Oh yes – this is music for European nomads. I’ve been told that somewhere. Where? Liners. Duh. On the Bandcamp. It’s where you learn everything. But European nomads is the vibe, and the vibe takes you along with it, on its journey, till you end up in Berlin at some co-op and you get involved in the underground electronic nightlife scene, which is all black and goth and nocturnal. It’s just how we understand Berlin, those of us who have never been there, and maybe even those of us who have been there as well. (I fall under the former category, unfortunately, so all my knowledge is secondhand.) But this Eva Geist character, whose real name is Andrea Noce (but no way of telling what she writes when signing in to a national park register), just sauntered into town one day with a laptop full of synthesized music that she just had to share with everybody, and we should all be wildly grateful that she did, because even though a majority of it is downtempo, there’s a lot to be said about the introspective quality of tunage of this stripe when it’s pumped into your headphones on cloudy winter days. Isn’t every day a cloudy winter day in Berlin? I spent many a cloudy winter day wandering around London, and Eva Geist’s music would have been perfect then. (She was probably still in junior high or something when I was in London.) I imagine Berlin takes on a similar aura. Each of Äquator System’s tracks wants to accompany you in its own way; each clamors for the rewind and repeat treatment, and I’d give it to them if I didn’t have to get on to the next track. “No, ‘Vernal Equinox,’ I love you and all, but I really have to push forward to the title track.” Dejected, “Vernal Equinox” sinks into the background, but hey, I’ll get back to it in a little less than a half hour. Because I’m going to press play again on this thing when it’s over, and I may even get into this European nomad spirit and jet off to the continent one of these days. Ah, who am I kidding – I’m an adult, those spur-of-the-moment post-university jaunts have to be relegated to the past. Too many things to plan these days. Kind of sad, really. I’ll live vicariously through Äquator System, then. It’s totally worth it.

--Ryan Masteller

STEMBREO “Yex Dit Jow” (Illuminated Paths)

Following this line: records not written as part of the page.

Simulation summary

[DFT (r2SCAN)] Ba2Pd4BiAs3 in I4mm: D(E) averaged from about 0.4 eV below to about 0.4 eV above EF = 0.514 states/eV per atom, energy relative to the composition-weighted average of BaPd2As2 and BaPd2Bi2 in their P4/mmm forms = 20.09 meV/atom
[DFT (PBE)] tetragonal WSi2 in I4/mmm, #139, (001) facet, film 7.8 angstroms in thickness: D(E) averaged from about 0.2 eV below to about 0.2 eV above EF = 0.620 states/eV per atom
[DFT (r2SCAN)] Hf2CN in R-3m, #166, neutral N-on-C antisite defect, 28 atoms/cell: D(E) averaged from about 0.4 eV below to about 0.4 eV above EF = 0.222 states/eV per atom
[DFT (r2SCAN)] GeS2 in Fdd2, #43 (remark: doubtful: it includes the strain energy of another functional's geometry): E_f = -0.42 eV atom⁻¹; vs measured: GeS2 (phase not stated): formation enthalpy -0.4332 eV/atom (298 K)
[DFT (PBEsol)] GaS in R-3m, #166, free-standing 2D crystal, 3 monolayers: calculated min. direct gap = 1.690 eV; vs measured: GaS (3-layer polytype, R-3m): band gap 2.55 eV (film, room-temperature photoluminescence)
[DFT (r2SCAN)] LaNiBN in P4/nmm, (001) surface, 22.4 Å film: D(E) averaged from about 0.2 eV below to about 0.2 eV above EF = 0.496 states/eV per atom
[DFT (LDA)] Zr2CN in R-3m, #166, S on the N site, sublattice concentration 1/7 (remark: doubtful: it includes the strain energy of another functional's geometry): substitutional energy = 1.89 eV
[DFT (PBE)] FeAs2 in Pnnm, #58, (010) facet, film 11.7 angstroms in thickness: E_vac − EF = 4.77 eV
[hybrid DFT (HSE06)] FeTeS in Pmn21: calculated min. direct gap = 1.416 eV
[PET-OMat-S+D3(BJ) (machine-learned potential)] monoclinic HfO2 in P21/c: average volume per atom = 11.5 Å3/atom; vs measured: volume 11.53 Å³/atom (diffraction)
[DFT (r2SCAN)] ordered MoAs0.5P0.5 in Pmn21, #31: D(E) averaged from about 0.2 eV below to about 0.2 eV above EF = 0.505 states/eV per atom
[DFT (LDA)] romarchite (SnO): D(E) averaged from about 0.2 eV below to about 0.2 eV above EF = 0.040 states/eV per atom
[SCAN] In2AlGaS6 in R3, #146 (remark: doubtful: it includes the strain energy of another functional's geometry): energy relative to the composition-weighted average of InGaS3 and InAlS3 in their R3c forms = 1.645 meV/atom
[rev-vdW-DF2] HfRu2IrO8 in P2/m, #10, N on the O site (next to 2 Ir and 1 Ru), with 6.25% nitrogen: D(E) averaged from about 0.4 eV below to about 0.4 eV above EF = 0.566 states/eV per atom
[DFT (LDA)] Al5PAs3Sb in R3m, #160: E_f = -0.39 eV atom⁻¹
[hybrid DFT (HSE06)] ordered MoS0.5Se1.5 in P3m1, #156, neutral vacant S site, 24 atoms/cell: calculated widest band gap in the vicinity of the Fermi level = 0.424 eV, calculated energy of the lowest unoccupied state relative to the highest occupied state = 0.424 eV
[DFT (PBE)] FeGe2TaO6 in Fm-3m, #225: E_f = -1.43 eV atom⁻¹
[PW91] ordered Hf0.5Zr0.5Si in Pmn21, #31, (100) facet, film 5.6 angstroms in thickness: E_vac − EF = 3.55 eV
[PET-OMat-S+D3(BJ) (machine-learned potential)] Na3BiSe4 in I-43m, #217, neutral vacant Bi site, relative to the pure elements, supercell of 32 atoms: formation enthalpy = 0.80 eV
[r2SCAN+D4] γ-InSe, free-standing 2D crystal, 2 monolayers: me* = 0.17 m_e
[DFT (r2SCAN)] In3PAsSb in Imm2, #44, (010) facet, film 6.5 angstroms in thickness (remark: doubtful: it includes the strain energy of another functional's geometry): surface energy γ = 0.58 J m-2
[DFT (PBEsol)] Nb in I4/mmm, #139, Zr on a lattice site, +1.5% biaxial strain in the (001) plane, 1/32 doping: substitutional energy = 0.28 eV
[DFT (r2SCAN)] coloradoite (HgTe): bulk modulus K = 40 GPa; vs measured: bulk modulus 45.5 GPa
[MACE-MPA-0 (machine-learned potential)] WMo2 in P-3m1, #164, (10-10) facet, film 3.8 angstroms in thickness: surface energy γ = 2.93 J m-2
[MACE-MPA-0+D3(BJ) (machine-learned potential)] ordered Ga0.2Al0.8Sb in R3m, #160, (11-20) facet, film 6.5 angstroms in thickness: surface energy γ = 0.69 J m-2
[DFT (LDA)] TiMoS4 in P-6m2, #187, Cl on the S site (next to 3 Mo), sublattice concentration 1/16 (remark: doubtful: it includes the strain energy of another functional's geometry): substitutional energy = 0.44 eV
[HSE06@PBE] α-quartz GeO2 in P3221, #154, (0001) facet, film 9.6 angstroms in thickness: calculated min. direct gap = 5.149 eV; vs measured: bulk GeO2 (hexagonal, quartz type, P3121): band gap 6.6 eV
[DFT (r2SCAN)] In2Ga2AlP5 in Cm, #8, (010) facet, film 7.9 angstroms in thickness: mean nearest-neighbor separation = 2.376 Å, vertical distance between the film's topmost and bottommost nuclei = 6.605 Å, minimum nearest-neighbour distance = 2.320 Å
[PET-OMat-S (machine-learned potential)] rock-salt ZrN in Fm-3m, (110) surface, 13.0 Å film: surface energy γ = 2.26 J m-2
[HSEsol] CdZnSSe in P3m1: calculated widest band gap in the vicinity of the Fermi level = 1.678 eV, calculated energy of the lowest unoccupied state relative to the highest occupied state = 1.678 eV; vs measured: Cd0.5Zn0.5S0.5Se0.5 (wurtzite, P63mc): band gap 2.43 eV (film, 300 K, optical transmission)
[DFT (PBE)] hexagonal Na3Sb in P63/mmc, (0001) surface, 4.7 Å film: E_vac − E_CBM = 2.15 eV; vs measured: Na3Sb (hexagonal, P63/mmc): electron affinity 2.5 eV (n-type)
[HSEsol] Sc2BiO4Br, (101) film, about 7 Å thick (on the ordered crystal's own axes): calculated E_gap = 3.91 eV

Stembreo has somehow intentionally made a full-length version of The Beatles’ “Revolution 9,” which is the track on that album that I always skip because I’m never in the mood for it. I don’t fault the fans of “Revolution 9,” and I realize it’s fairly influential as a concept. So – I don’t know, I don’t care if you slag me for skipping it. Whatever. Stembreo doesn’t sample any music, just vocal sounds. One of the samples is the repetition of a male voice saying “Number six,” which makes me think of the “Number nine” sample, obviously.

Oh god, I don’t care. And hey, let’s pad this thing out, shall we? “The album is a track-by-track palindrome; after the 10th, and originally last track, I duplicated the ‘songs’ [that’s right, pop that term in quotes] in reverse order under different titles, just as pretentious as the idea to do so…”

That is the gist. Here is my “review”: “kdsjaofeoiosaefjafoeaisjeoihjfo’hagih’aoihb’naweofji’eijapojhjhv;adajiselfejia’jifh9jadjifoawieag4h’ajslkdj.f”

Palindrome that in less than five minutes, I dare you!